> Excerpted passage

Yet, I felt no peace. Dilemma. Yes. I'll get more money. But if I do this, it's not ethical. I'll also be breaking a promise I've made with my kind friend and the desperate company. I come and go. But my fren is still working there. What will they think of her? They may not trust her to find reliable frenz anymore. My integrity is also at stake as well. I was told by the man who offered the NLB job to tell my boss I need to take time off as reason to try out a few hrs at NLB. I struggled. Agreed initially. First few minutes.

After I took a bath, I decided to reject the NLB offer. It was a big struggle. Trust me. I needed the money but I felt that I was put to test too. To choose money or integrity. When I finally decided to reject the offer, a sense of unexplainable peace filled my being. I felt God was pleased with me. I could sense He was smiling at me too =]

Given any other circumstances, I'll take the job offer any big time. The man still wants me to work with him. He's an educational consultant. He says he'll continue to keep a look out for me since I'm not under any obligations after my missions trip. Thank God he's a Christian too and he understands when I told him I didn't feel the peace. Truly, when we honor God, He honors us too. The man asked me to send him my CV this morning! Hehe..

I can only serve one Master. His name is Jehovah Jireh, my Provider!

> Assigned task
Answer these questions using the passage about the NLB job offer.
1. What reason was the writer told to give the boss in order to try out a few hours at NLB?
2. After doing what did the writer decide to reject the offer?
3. What did the man ask the writer to send him?

> The data
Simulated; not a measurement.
{"formula": "Sc4SbS3", "space_group": "P6_3/mmc", "property": "relaxed structure and formation energy", "method": {"name": "r²SCAN", "program": "dft", "known_error": "On compounds other than oxides and halides in our tests, it missed measured formation enthalpies by 0.06 eV per atom and volumes by 1.6% on average. Its competing phases and elements may have used any of our builds. Put on one zero, their energies agreed within 0.13 meV per atom in nine of ten, but about one magnetic run in fifty ended in another state."}, "notes": ["A learned potential took the relaxation's first steps, and DFT finished it. No distortion of lower symmetry was looked for, except any that an order of spins or orbitals brings, so the crystal may be unstable against one.", "The values with spin–orbit coupling rest on a further run, with no atom moved. All the others leave it out.", "The hull is built from a list of measured and predicted phases of these elements, in the same method. Most of those were relaxed by a learned potential and then loosely by DFT, which in a few left the potential's cell as it was.", "In our tests the cohesive energies of 22 transition metals missed by 0.4 eV per atom on average, and a compound carries its elements' errors in proportion.", "The states at the Fermi level are averaged over about 0.1 eV.", "A label such as Sc1 counts that element's sites, in the structure's order.", "The formation energy is relative to hcp Sc (ferromagnetic in r²SCAN, unlike the real metal; the moments lower that metal by about 40 meV per Sc atom), rhombohedral Sb and orthorhombic S₈.", "Our list of phases has no other structure of this formula, so none was compared."], "values": {"formation_energy_eV_per_atom": -1.839, "energy_above_hull_meV_per_atom": 38, "cohesive_energy_eV_per_atom": 5.28, "band_gap_eV": 0.0, "states_at_fermi_level_per_eV_per_atom": 0.55, "unenhanced_sommerfeld_coefficient_mJ_per_K2_per_mol_of_atoms": 1.3, "density_g_per_cm3": 4.26, "volume_Å3_per_atom": 19.36, "magnetic_order": "none", "formation_energy_with_spin_orbit_eV_per_atom": -1.84, "band_gap_with_spin_orbit_eV": 0.0, "states_at_fermi_level_with_spin_orbit_per_eV_per_atom": 0.55, "dimensions_of_bonding": 3, "is_polar": false, "nearest_neighbours_Å": {"Sc–S": 2.61, "Sc–Sb": 2.89}, "neighbours": {"Sc1": "3 S at 2.61 Å, 3 Sb at 2.89 Å and 3 Sc at 3.62 Å", "Sc2": "6 S (3 at 2.62 and 3 at 2.64 Å) and 12 Sc (3 at 3.62, 3 at 3.71 and 6 at 3.77 Å) [ScS₆ octahedron]", "Sb": "6 Sc at 2.89 Å [trigonal prism]", "S1": "6 Sc at 2.64 Å", "S2": "6 Sc (3 at 2.61 and 3 at 2.62 Å)"}, "shortest_distances_of_other_pairs_Å": {"Sb–Sb": 3.77}, "lowest_mixture_of_other_formulas": [{"formula": "ScS", "space_group": "P6_3/mmc", "share_of_atoms": 0.5, "formation_energy_eV_per_atom": -2.123, "structure_is_by_analogy": true}, {"formula": "Sc2SbS", "space_group": "Pnma", "share_of_atoms": 0.5, "formation_energy_eV_per_atom": -1.631, "structure_is_from": "OQMD"}], "energy_above_that_mixture_meV_per_atom": 38}, "structure": {"cell": {"a": 3.768, "c": 25.195}, "sites": [["Sc", "4e", 0, 0, 0.1745], ["Sc", "4f", "1/3", "2/3", 0.0597], ["Sb", "2c", "1/3", "2/3", 0.25], ["S", "2a", 0, 0, 0], ["S", "4f", "1/3", "2/3", 0.6173]], "relaxed_in": "r²SCAN", "before_relaxation": {"source": "a calculated one from the Alexandria database", "space_group": "P6_3/mmc", "cell": {"a": 3.762, "c": 25.369}, "sites": [["Sc", "4e", 0, 0, 0.1734], ["Sc", "4f", "1/3", "2/3", 0.06], ["Sb", "2c", "1/3", "2/3", 0.25], ["S", "2a", 0, 0, 0], ["S", "4f", "1/3", "2/3", 0.6171]]}}, "notes_on_the_results": {"notes": ["Through its 3 S, Sc1 shares edges with 3 Sc, and corners with 9 Sc (Sc–S–Sc 92 to 180°). Through its 6 S, Sc2 shares edges with 12 Sc, and corners with 6 Sc (Sc–S–Sc 180°). That count leaves out Sb.", "The relaxed crystal is itself among the listed phases, one from Alexandria.", "No lower state came from starting with parallel spins."]}, "run_times": {"relaxation_and_ground_state": ["The learned potential PET-MAD, first guess at the structure, which DFT may not use (16 atoms): 13 s on 4 vCPUs (AMD EPYC).", "r²SCAN single point, 5 runs (16 atoms): from 10 s (36 k-points, spin-polarised) to 41 s (338 k-points) on 4 vCPUs, summing to 1.9 min.", "r²SCAN relaxation (16 atoms, 200 k-points, 5 steps): 19 s on 4 vCPUs (AMD EPYC 9R45).", "r²SCAN single point with band energies (16 atoms, 242 k-points, bands at 90 k-points): 49 s on 4 vCPUs (Intel Xeon 6975P-C).", "r²SCAN single point with density of states (16 atoms, 128 k-points, 1,024-point k-mesh for the density of states): 47 s on 4 vCPUs (Intel Xeon Platinum 8488C).", "r²SCAN+SOC single point with density of states (16 atoms, 128 k-points, 1,024-point k-mesh for the density of states): 29 s on 16 vCPUs (AMD EPYC).", "Together these used 24 vCPU-minutes."]}}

> Answer to the problem
1. That the writer needed to take time off.
2. After taking a bath.
3. The writer's CV.